Fairly new to Lucene/Nutch and Search in general - so bear with me.

 

Using Lucene in an application and (although not a concern yet) want to
understand implications for scalability going forward.

 

I was reading in the Lucene in Action book Nutch case study, about how
Nutch splits its indexes across many machines.

 

<snip>

"The Query Handler does some light processing of the query and forwards
the search terms to a large set of Index Searcher machines."

 

"There are now many streams of search results that come back to the
Query Handler.
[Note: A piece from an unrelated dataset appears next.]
compound; system; method; remark; result
oxygen vacancy with incorporated fluorine near the interface between amorphous SiO2 and the amorphous InGaZnO4 beneath it; 3.3 Å into the amorphous InGaZnO4 from interface 1; HISS; "one site in one model; includes a wider rearrangement of the stack; a lower structure may be missing; not checked against measurements"; "reaction energy of passivation with F2 as the atomic reservoir, E_F at midgap of amorphous InGaZnO4 (negative if exothermic) -2.80 eV; passivation reaction energy with HF as source and 1/2 H2 as by-product, E_F at mid-gap of amorphous InGaZnO4 (negative if exothermic) 0.24 eV"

The Query Handler collates the results, finding the best
ranking across all of them."

 

"The Query Handler asks each Index Searcher for only a small number of
documents (usually 10)"

</snip>

 

What I don't follow is what are the implications of splitting the
indexes in this way for relevancy?  Let's say the first 20 docs on Index
Searcher machine A are highly relevant and the first 10 docs on Index
Searcher machine B are not very relevant.  But if I understand
correctly, the user will see only 10 docs from machine A and 10 docs
from machine B. i.e. docs 11-20 in the search result will not be very
relevant?

 

Not sure I really see a way around this - I guess one of the critical
things is how you choose to split your indexes?  My impression is Nutch
does this based on the URL of the content being indexed? 

 

Thanks for any insights

Martin